If $B$ the inverse matrix of $A^2$ show that the inverse of $A$ is $AB$ How do I continue from $A(AB) = (BA)A = I$ and how can we justify it if we don't know that $AB=BA$?
EDIT: Also, how can we prove that if $AB=I$ then $ BA = I$? This is seperate from the question above but I felt it didn't need a new post.
 A: The thing is that for matrices over a field, $XY=I_n$ implies $YX=I_n$. You've already seen that $A$ is a left inverse for $AB$, and that implies it is also a right inverse (the inverse) for $AB$.
Added:
For a complete explanation of this, check out this question: If $AB = I$ then $BA = I$

Another way to do it would be completely with determinants, if you're willing.

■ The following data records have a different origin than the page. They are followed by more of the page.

Estimates, from a fitted model

ML-estimated fundamental gap [eV]
Rb2Hg3Se4 = 1.95
AsLaS3 = 2.20
NaYSe2 = 3.23
I-42d Cu0.99InMn0.01Te2 = 0.97
CaBiTe0.8S1.2F = 0.68
NaTa2B3S10 = 2.09
K6EuAl2Se7 = 2.35
AgInSnS4 = 1.57
Ag6Mo9.16W0.84S33 = 1.59
MgSeS2.94O0.06 (#14) = 2.39
La1.7Sm0.3Hf2O5Se2 = 2.47
Cs2Ga6Ge1.8La1.2Te14 = 1.17
EuHgGeS4 = 2.35
CuIn0.36Ga0.64S1.88Se0.12 (#122) = 1.92
SrHgGeS4 = 3.01
Rb3Sb2InS11 = 2.26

Ta₃Au (Pm-3n), (210) facet
functional: ML-r2SCAN+rVV10
E_vac − EF: 4.4 eV

SrCuIn2 (Cmcm)
functional: ML-DFT (r2SCAN)
direction-averaged coefficient of linear thermal expansion (CLTE) at 300 K: 19 ppm/°C

non-crystalline Si₀.₇₃B₀.₀₉Y₀.₀₉Ba₀.₀₉O₀.₇₂₈N₀.₇₂₈
functional: ML-DFT (r2SCAN)
remark: a learned potential made the glass
ε(0): 8

non-crystalline Si₀.₅₉Al₀.₄₁O₁.₃₀₅N₀.₃₂₆
functional: ML-DFT (r2SCAN)
remark: a learned potential made the glass
energy of formation: -2.6 eV atom⁻¹

HgPd₃Te₄ (C2/m), (10-1) facet
functional: ML-r2SCAN+rVV10
E_vac − EF: 4.9 eV

BeMgGe₂As₄ (I-4)
functional: ML-r2SCANh
electronic part of the relative permittivity (εel): 10

RbLaAu₂Ge₂ (P-3m1), (0001) facet
functional: ML-DFT (r2SCAN)
r2SCAN-calculated chlorine adsorption energy ΔE_Cl: -2.2 eV

tetragonal Mo₅Si₃(110) on cubic CdS(110)
functional: ML-r2SCAN+rVV10 with HSE06 band edges
remark: this method failed a lab check
barrier height ΦBn: 0.0 eV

| Crystal | Symmetry | System | Method | Defect formation enthalpy ΔH_f [eV] |
|---|---|---|---|---|
| Li₂FeSbO₆ | I4₁md | neutral O vacancy defect, in the oxygen-rich limit | ML-r²SCAN | 0.59 |
| Al4TiO8 | C2/m | neutral O vacancy, O-rich | ML-HSE | 5.77 |
| ThNi₂Si₂ (thorium nickel silicide) | P4̄m2 | neutral Ni vacancy defect, in the nickel-rich limit | ML-r²SCAN | 1.59 |
| ordered In₀.₇₅Ga₁.₂₅O₃ | Ia3̄d | neutral O vacancy defect, in the oxygen-rich limit | ML-r²SCAN | 4.26 |
| Mo₈O₁₁S₁₄ | P3̄ | neutral Mo vacancy defect, in the molybdenum-rich limit | ML-r2SCAN+rVV10 | 5.94 |
| Mo4Ga20Te | I4/m | neutral Te vacancy, Te-rich | ML-r²SCAN | 1.81 |
| Ca2CoPtN | P4/mmm | neutral N vacancy, N-rich | ML-r²SCAN | 3.36 |
| Sc₄CdHgSe₈ (scandium cadmium mercury selenide) | Imma | neutral Se vacancy defect, in the selenium-rich limit | ML-r2SCAN+rVV10 | 1.69 |
| Pb₄Ni₂O (lead nickel oxide) | Fd3̄m | neutral Ni vacancy defect, in the nickel-rich limit | ML-r²SCAN | 0.24 |
| Cu-Mn-Ga compound Cu₂MnGa | P4/mmm | neutral Cu vacancy defect, in the copper-rich limit | ML-r²SCAN | 0.72 |
| NiZr(BO3)2 | R-3 | neutral O vacancy, O-rich | ML-r2SCAN+U | 6.84 |
| V-Rh-Al compound VRh₂Al₇ | P4/mnc | neutral vanadium vacancy defect, in the vanadium-rich limit | ML-r²SCAN | 1.55 |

Predictions of a model fitted to DFT for materials that may not exist (not simulated directly):

Formula & Symmetry & Method & Remark & Predicted band gap [eV] \\
\hline
Ru$_{5}$NiSc$_{6}$ & Immm, #71 & ML-r2SCAN & - & 0.00 \\
Lu16Zr15O52(PrO3)F & Pm & ML-r2SCAN & 4f levels left out & 4.57 \\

Task: estimate the ML-r²SCAN+U result for dicesium uranium hexabromide [P-3m1, trigonal].
Answer: zero point energy 14.4 meV/atom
film of CuPd (110) on Si-terminated W5Si3-type pentamolybdenum trisilicide (110); ML-r2SCAN+rVV10 (remark: this method failed a lab check); ideal work of separation (W_sep) 3.51 J m⁻²
film of rhodium (001) on ruthenium diboride-type ruthenium diboride (210); ML-r2SCAN+rVV10 (remark: this method failed a lab check); ideal work of separation (W_sep) 4.48 J m⁻²
film of vanadium (110) on trigonal boria-type boron oxide (01−11); ML-r2SCAN+rVV10 (remark: this method failed a lab check); ideal work of separation (W_sep) 1.12 J m⁻²
film of strontium (001) on titanium disilicide (111) (C49 type); ML-r2SCAN+rVV10 (remark: this method failed a lab check); ideal work of separation (W_sep) 1.63 J m⁻²
film of osmium (0001) on rutile-type zinc fluoride (110); ML-r2SCAN+rVV10 (remark: this method failed a lab check); ideal work of separation (W_sep) 0.83 J m⁻²
film of Cu3Au (111) on sinoite-type disilicon dinitride oxide (110); ML-r2SCAN+rVV10 (remark: this method failed a lab check); ideal work of separation (W_sep) 1.55 J m⁻²
film of lead (001) on silica (111) (α-cristobalite type); ML-r2SCAN+rVV10 (remark: this method failed a lab check); ideal work of separation (W_sep) 0.37 J m⁻²
film of thallium (0001) on SrO-terminated cubic perovskite-type strontium titanate (001); ML-r2SCAN+rVV10 (remark: this method failed a lab check); ideal work of separation (W_sep) 0.52 J m⁻²
Pd(111) on Al-ended Ti3AlC2(0001) (312 MAX structure); ML-r2SCAN+rVV10 (remark: this method failed a lab check); ideal work of separation (W_sep) 4.60 J m⁻²
CuPd(110) on Ni2B(112) (CuAl2 structure); ML-r2SCAN+rVV10 (remark: this method failed a lab check); ideal work of separation (W_sep) 3.76 J m⁻²
film of zirconium (0001) on C49-type hafnium disilicide (111); ML-r2SCAN+rVV10 (remark: this method failed a lab check); ideal work of separation (W_sep) 3.70 J m⁻²
V(110) on Y2O3(110) (bixbyite structure); ML-r2SCAN+rVV10 (remark: this method failed a lab check); ideal work of separation (W_sep) 1.80 J m⁻²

Supposing you are happy to conclude a nonzero determinant means a matrix is invertible, then $\det(A^2B)=\det(A)^2\det(B)=1$ should convince you $\det(AB)\neq 0$, so that $AB$ is invertible. Thus the one sided inverse $A$ is twosided.
A: As
$A^2B = I$
we can write
$B = A^{-2}$
whence
$AB = AA^{-2} = A^{-1}$
and
$BA = A^{-2}A = A^{-1}$
A: This does not depend on $AB=I$ and $BA=I$ being equivalent, as is true for finite matrices, but not for linear maps in general. It is a pure categorical fact that if $a,b$ are arrows $X\to X$ for some object $X$ of a category $\mathcal C$ (one cannot have two objects involved if $a\circ a$ is to make sense), and $b$ is the inverse of $a\circ a$ (that is, $b\circ a\circ a=1_X=a\circ a\circ b$), then $a$ is the inverse of $a\circ b$.

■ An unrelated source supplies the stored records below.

Neural-network predictions for real and hypothetical materials (not simulated directly):

[ML-r2SCAN+rVV10] C2/c Y2MoO6(100) on Fm-3m Cu(100), fit 2 (remark: this method failed a lab check): separation work = 1.19 J/m2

Estimates, from a fitted model

For the model, AgC4Pt4Rb gets an ML-estimated elastic constant C33 of 180 GPa.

Machine-learning estimates for materials that may not exist (not simulated directly).

Sn5AlCaPO9 (P-1), at T = 300 K
functional: ML-r2SCAN
lattice thermal conductivity without isotope scattering: 2.4 W/m·K

SeO3 (R-3), at T = 300 K
functional: ML-r2SCAN
lattice thermal conductivity without isotope scattering: 12 W/m·K

SnVB2O6 (R-3)
functional: ML-r2SCAN
Tr(κL)/3 of the isotopically pure material at 300 K (BTE, r2SCAN functional): 19 W/m·K

ZnBe5Ge3N8 (C2), temperature: 300
functional: ML-r2SCAN
Tr(κL)/3 of the isotopically pure material at 300 K (BTE, r2SCAN functional): 52 W/m·K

Estimates from a network trained on simulations for possibly hypothetical materials (not first-principles results).

We ran ML-r2SCAN + spin-orbit coupling on Cs2SrBe2F8 (space group R-3m) and found that its conduction-band spin splitting is 0.0 meV.

When rhombohedral RbLiPb2Cl6 (space group R3) is calculated with ML-r2SCAN + spin-orbit coupling, the conduction-band spin splitting is 157.3 meV.

We ran ML-r2SCAN + spin-orbit coupling on trigonal LiRbTe2As2 (space group P3m1) and found that its conduction-band spin splitting is 13.2 meV.

When Cs2Ag2ZrTe4 (space group C222) is calculated with ML-r2SCAN + spin-orbit coupling, the conduction-band spin splitting is 0.0 meV.

We ran ML-r2SCAN + spin-orbit coupling on BaLuGe4N7 (space group P63mc) and found that its conduction-band spin splitting is 0.0 meV.

When orthorhombic Rb2LiVO4 (space group Cmc2_1) is calculated with ML-r2SCAN + spin-orbit coupling, the conduction-band spin splitting is 0.0 meV.

When orthorhombic MnInGaAlO6 (space group Pna2_1) is calculated with ML-r2SCAN + spin-orbit coupling, the conduction-band spin splitting is 0.0 meV.

We ran ML-r2SCAN + spin-orbit coupling on cubic Rb3SbO3 (space group P2_13) and found that its conduction-band spin splitting is 1.6 meV.

When Ba2MgSbAs (space group P21/m) is calculated with ML-r2SCAN + spin-orbit coupling, the conduction-band spin splitting is 0.0 meV.

We ran ML-r2SCAN + spin-orbit coupling on Zn2SiO4 (space group R-3) and found that its conduction-band spin splitting is 0.0 meV.

We ran ML-r2SCAN + spin-orbit coupling on rhombohedral Cs14Pt3Se2Cl9F7 (space group R3m) and found that its conduction-band spin splitting is 0.3 meV.

When triclinic AuBr7 (space group P-1) is calculated with ML-r2SCAN + spin-orbit coupling, the conduction-band spin splitting is 0.0 meV.

When orthorhombic CuScSnS3 (space group Pnma) is calculated with ML-r2SCAN + spin-orbit coupling, the conduction-band spin splitting is 0.0 meV.

We ran ML-r2SCAN + spin-orbit coupling on monoclinic Sr8VIn8S19O2 (space group Cm) and found that its conduction-band spin splitting is 0.0 meV.

We ran ML-r2SCAN + spin-orbit coupling on monoclinic Ba6SeS5 (space group C2/m) and found that its conduction-band spin splitting is 0.0 meV.

When BaNb2Te4 (space group Pbcm) is calculated with ML-r2SCAN + spin-orbit coupling, the conduction-band spin splitting is 0.0 meV.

As noted in the question the $a\circ a\circ b=1_X$ part is given, so consider $a\circ b\circ a$. All one needs to do is append the given cycle of arrows and regroup:
$$
  a\circ b\circ a = 1_X\circ a\circ b\circ a 
 = b\circ a\circ a\circ a\circ b\circ a 
 = b\circ a\circ 1_X\circ a=b\circ a\circ a=1_X.
$$
A: $A(AB)=(AA)B=A^2 B=I$ and $(BA)A=B(AA)=BA^2=I$